Marcus Buckley, vice president for finance and administration, says the new residence hall is in an area of campus that was in need of a convenience store, on the end of campus where a lot of other housing is located, and on an edge of campus that abuts a residential neighborhood. He says the college worked closely with the city of Albany to create a space that would benefit the school and help create jobs.

“Community engagement is important to us,” says Buckley. “We aren’t going to be the college that ate our neighborhood. Instead we’re going to be a neighbor like everyone else.” As a result of opening the POD, ARAMARK was able to create eight new full-time jobs. Besides identifying a campus’ needs when designing a multiuse facility, Buckley says engendering a good relationship with the surrounding community should be the No. 1 priority. “Before this building got built, the community relations people and I went to more than 30 public hearings and community meetings about the property.”

Benefiting All Students

At Alderson-Broaddus College (W.Va.), a new stadium designed by The Collaborative Inc., is intended to serve all students, athletes and non-athletes alike. The 2,000-capacity stadium, once completed, will feature a pneumatic dome that can be inflated in the winter months, providing year-round access. At a school that previously had only a soccer field with no amenities or even bleachers, the new stadium will be a place where sports teams and intramural teams can practice and hold games. Graduation and other ceremonies will now be able to be held outdoors, and area high schools will be able to hold playoff games in the stadium. “It’ll benefit the entire school because both our students and our student athletes will be able to use this thing 24/7 for every day of the year,” says Denny Creehan, the college’s athletic director.

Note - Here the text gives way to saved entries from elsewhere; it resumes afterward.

Crystal, Space group, System, Functional, Remark, Result
cubic GaAs (gallium arsenide), "F-43m, #216", "(111) coherent twin boundary, ortho-twin, ε∥ = −2% (biaxial)", PBEsol on r2SCAN geometries, -, "electron potential energy discontinuity at the fault, positive if higher on the cation-face side -0.008 eV"
amorphous InGaZnO4 of low density (5.53 g/cm³), -, "In atom (bonded to 6 O at 2.11 to 2.40 Å), defect-free, quenched sample 4", r2SCAN meta-GGA, "such values missed their lab check, which had only other elements; a learned potential made the glass", ¹¹⁵In nuclear quadrupole coupling constant (C_Q) 219 MHz; quadrupole asymmetry parameter η 0.64
pristine (-111) facet of monoclinic-phase HfO2, -, "ordered monolayer of the sulfonic acid C10H5F17O3S (R-SO3H → RSO3* + H*, R = 1H,1H,2H,2H-perfluorodecyl, H* on a surface anion), molecules packed at 3.44 per nm², 3 to a cell", rev-vdW-DF2, not checked against measurements, "grafting energy per molecule from the vapour onto the ungrafted surface (favourable when negative) -3.40 eV; areal reaction energy ΔE/A (uncoated surface and gas as reference, ΔE < 0 favorable) -11.7 eV/nm²"
"In-Ga-Zn oxide (amorphous, 1:4:1 metal atomic ratio)", -, "Ga atom (neighbours O at 1.89, 1.93, 1.98 and 2.18 Å; nearest metal Ga at 2.68 Å; 5.16 Å from the defect) with the most spin in its sphere at an O vacancy holding one H (charge 0; as H on metal; the missing O was bonded to 2 Ga; nearest metals Ga at 1.8 Å, Ga at 2.5 Å, Zn at 2.7 Å, Ga at 2.8 Å and Zn at 3.0 Å)", LAK on r2SCAN geometries, a learned potential made the glass; this form is never the stable one in HSE06, local s spin magnetization inside the PAW sphere 0.143 electrons; p-orbital spin population in the atom's PAW sphere 0.097 electrons; spin-up minus spin-down d occupation in the atom's PAW sphere 0.003 electrons
the reaction MoOBr3* → MoBr3* + O* on Si-terminated tetragonal MoSi2(112), -, -, r2SCAN+rVV10//rev-vdW-DF2, the same calculation in rev-vdW-DF2 missed its lab check; the saddle has no imaginary mode on a rigid slab; the saddle is mainly another motion than the bond's breaking; further bonds break past the saddle, Ea from the adsorbed reactant 0.16 eV
"HfO2:Ca (Pca2₁, 3.12% cation-site substitution, 1.56% of O sites vacant for charge balance)", -, "+1% biaxially strained (111) film, disorder represented by a single Hf31CaO63 SQS, concerted polarization flip, polar and spacer layers exchanging roles", r2SCAN+rVV10, another path to the same state is lower, volume per cation at the transition state 35.26 Å³; theoretical band gap (at the transition state) 4.3 eV
amorphous Al2O3 surface at a coverage of 7.2 OH per nm², -, "C atom (bonded to 3 H and S) of intact adsorbed MeSH, adsorbed at a surface density of 0.90 × 10¹⁴ per cm²", HSE06 ΔSCF on r2SCAN+rVV10 geometries, "not checked against measurements; one small patch, and a learned potential made the glass; the surface is metastable, as it has a lower form", core-level C 1s binding-energy shift (relative to C bonded to 3 H and S in gaseous MeSH) -0.47 eV
diamond cubic silicon, "Fd-3m, #227", "C_i–F_i, charge -1, atom: Si with 1 F at 1.67 Å, 1 C at 1.76 Å and 2 Si at 2.31 to 2.32 Å, 1.7 Å from the defect", r2SCAN ΔSCF, such values missed their lab check; one k-point can split like atoms by about 0.3 eV; the frozen core may make Si's shifts 10 to 20% too large, "Si 2p core-electron binding energy shift (ΔCEBE) relative to the pristine lattice 0.27 eV; initial-state component of the silicon 2p XPS chemical shift, referenced to the defect-free host -0.12 eV; core-hole screening component of the silicon 2p XPS chemical shift vs. the defect-free crystal 0.39 eV"
homogeneous gas reaction in which TiBr4 and SiCl4 swap ligands to yield TiBr3Cl and SiBrCl3, -, -, ωB97X-D3(BJ), -, entropy of reaction at 298 K and 1 bar 26.3 J/(mol K); ΔZPE of reaction -0.3 kJ/mol
"silanol-terminated SiO2 (α-cristobalite, (101) face) with 4.9 single ≡Si–OH sites per nm²", -, "surface O atom (bonded to H and Si, and to Hf of the adsorbate; 0.1 Å above the adsorbate-free surface's top heavy atom) beside the adsorbed product of the step O-Hf(C5H5)(NMe2)2* + H → O-Hf(C5H5)(NMe2)* + HNMe2 (earlier: HfCp(NMe2)3 binds at O-H and loses NMe2 as HNMe2), adsorbed at a surface density of 0.61 × 10¹⁴ per cm²", r2SCAN+rVV10, the product may have lower forms, O–H bond length 0.97 Å; O–Si bond length 1.67 Å; r(O_surf–Hf_ads) 2.38 Å
Y_i in amorphous InGaZnO4, -, Fermi level at the middle of the band gap, r2SCAN+rVV10 on r2SCAN geometries, not checked against measurements; a learned potential made the glass, most stable charge state 3 e
perovskite (SrHfO3)_8 cell with Al occupying 1 and Ta occupying 1 of the Hf positions, -, "energetically most favorable arrangement found, stress-free cell (P-1)", r2SCAN+rVV10, not checked against measurements, average Al bond length 1.961 Å; min. Al bond length 1.932 Å; effective coordination number (ECN) of aluminum 5.9; greatest distance of any Al atom from its ideal site 0.00 Å; greatest distance of any O atom from its ideal site 0.50 Å
wurtzite gallium nitride, -, Hf_Ga center, r2SCAN with HSE06 band edges, a further charge may be stable; this method missed its lab check, highest stable charge q 1 e; lowest stable charge state 0.00 e
Sc-substituted m-phase ZrO2 (P21/c) with a Sc cation fraction of 12.5% and a compensating O-vacancy fraction of 3.12%, -, "σ = 0, single SQS configuration, Zr28Sc4O62", r2SCAN+rVV10, not checked against measurements, theoretical band gap (counting any defect levels) 3.8 eV
cubic RuAl (ruthenium aluminide), "Pm-3m, #221", "exchange of a host Ru atom with a neighboring Ru vacancy, hop length 2.98 Å, hop vector (1, 0, 0) in units of the lattice vectors a, b, c", RPBE, not checked against measurements, forward hop barrier 1.94 eV
tetragonal (P42/nmc) HfO2 with Ni on 3.12% of the cation sites and compensating vacancies on 1.56% of the O sites, -, "stress-free, one quasi-random Hf31NiO63 cell", r2SCAN meta-GGA, "not checked against measurements; the tetragonal cell is distorted, and is tetragonal only on average; the cell is held, and may deform if free", mean electronic dielectric constant 4.71
Mo(NH2)Cl3* dissociation to Mo(NH)Cl3* and H* on the Mo/N termination of β-Mo2N(001), -, -, optB88-vdW//rev-vdW-DF2, the same calculation in rev-vdW-DF2 missed its lab check, Ea from the adsorbed reactant 1.30 eV
gas-phase dissociation YCl2(OEt)⁺ → YCl(OEt)⁺ + Cl, -, -, ωB97M-V//ωB97X-D3(BJ), not checked against measurements, dissociation energy (T = 0 K) 1.72 eV
4H-SiC, P63mc, "interstitial C next to interstitial F, 4H polytype, charge -2, spin 1/2, about Cs symmetry, nucleus: Si with 5 C at 1.86 to 1.95 Å, 1.87 Å from the atom with the most spin", DD-PBE0 on HSE06 geometries, the isotropic part lacks core polarization, isotropic hyperfine interaction with the ²⁹Si nucleus 18.9 MHz; ²⁹Si anisotropic HFCC A_aniso (A∥ = A_iso + 2A_aniso) 0.15 MHz
cubic TaN (tantalum nitride), "Fm-3m, #225", "randomly distributed Ta vacancies, concentration 24% on the tantalum sublattice, 12.0 per 100 sites overall, frozen ions, orientationally averaged", r2SCAN + Kubo-Greenwood on PBEsol geometries, "not checked against measurements; the true value may be far higher, owing to localization; the perfect host distorts too; part may come from the host's own distortion", ρ_res 326 uOhm cm; concentration-normalised residual resistivity of the defects 27 μΩ cm per % of sites
gas-phase ion-pair formation e⁻ + HfCpH → HfCp⁺ + H⁻ + e⁻, -, -, CCSD(T)//ωB97X-D3(BJ), not checked against measurements; a ground state's spin is unsure; a structure keeps a stray imaginary mode, reaction threshold energy from thermochemistry at 0 K 8.38 eV
"In-Ga-Zn oxide (amorphous, 5:1:3 metal atomic ratio)", -, "In atom (bonded to 6 O at 2.03 to 2.50 Å), quenched structure 2, no defects", r2SCAN with semicore states, "such values missed their lab check, which had only other elements; a learned potential made the glass", ¹¹⁵In nuclear quadrupole coupling constant (C_Q) -357 MHz
isolated neutral Mg–Cl diatomic system, -, "unrestricted formalism, lowest electronic state obtained", scalar-relativistic r2SCAN, -, excess of α over β electrons at an interatomic distance of 0.9 Å 1; excess of α over β electrons at an interatomic distance of 1 Å 1; excess of α over β electrons at an interatomic distance of 1.1 Å 1; excess of α over β electrons at an interatomic distance of 1.2 Å 1; excess of α over β electrons at an interatomic distance of 1.3 Å 1; excess of α over β electrons at an interatomic distance of 1.4 Å 1
interstitial F in amorphous In-Ga-Zn oxide (In:Ga:Zn = 1:1:2), -, "at a site where it rests at charge -1 as a fluoride ion, with F bonded to Zn at 1.98 Å, Zn at 2.04 Å, In at 2.46 Å, Fermi level at the conduction band minimum, against ½F2", HSE06 (relaxed in HSE06), a learned potential made the glass; not checked against measurements; one site in one model, "E_form, charge state -1 -3.52 eV"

At Richard Stockton College of New Jersey, there isn’t a single student among the 8,300 there who doesn’t get use of the Stockton Campus Center, completed May 2011. Designed by KSS Architects, the 164,000 square-foot facility features a theater, an event center, gathering spaces, places to get food, student organization offices and meeting spaces, the bookstore, and all of the college’s support offices, from admissions to financial aid, among other amenities.

The idea for the facility was sparked by President Herman J. Saatkamp, Jr., who started at the college during the 2003-2004 academic year. At that time, he had a space analysis conducted, which concluded that the campus was “remarkably short of space to serve student and our academic needs,” he explains. “One of the things that was clear was that, in terms of supporting students, we didn’t have all the services in one location, they were scattered throughout the campus,” says Saatkamp.

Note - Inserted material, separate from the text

Computed values

* Li2ThGe2 in I4/mmm: r2SCAN density 6.71 g/cm³, decomposition energy ΔE_d (compound minus competing phases) -3 meV atom⁻¹, E_coh per atom 3.97 eV atom⁻¹, density of states at the Fermi level 0.42 per eV per atom
* AuAg2Ge in Pmmn: r2SCAN density 11.53 g/cm³, decomposition energy ΔE_d (compound minus competing phases) 141 meV atom⁻¹, E_coh per atom 3.17 eV atom⁻¹, density of states at the Fermi level 0.28 per eV per atom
First-principles data

Calculations on ordered Al0.6Ga0.4Sb0.4As0.6 (space group Cm, no. 8) ((001) plane strained biaxially by +1%) with HSE06 yield a lowest zone-center optical phonon frequency (negative if imaginary) of 58.38 1/cm.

Students often had to walk from building to building to get a simple task completed, and on the largest campus in New Jersey at 2,000 acres, that could be quite a haul. “The other feature was to provide space that could be used in a multifunctional way.”

Creating Culture

Not only does the Stockton Campus Center provide a one-stop shop for students’ needs, it has helped create a culture of inclusiveness. “The school has become less of a commuter school and more residential,” says Saatkamp. “It’s amazing on the weekend how many students stay on this campus, and how the faculty and students sit around and gather. It’s a different cultural feel completely.”

Before this building was around, there wasn’t a central meeting place on campus. “The campus center really does unite the campus,” he says. “Having one place that is the campus center is very important and significant.”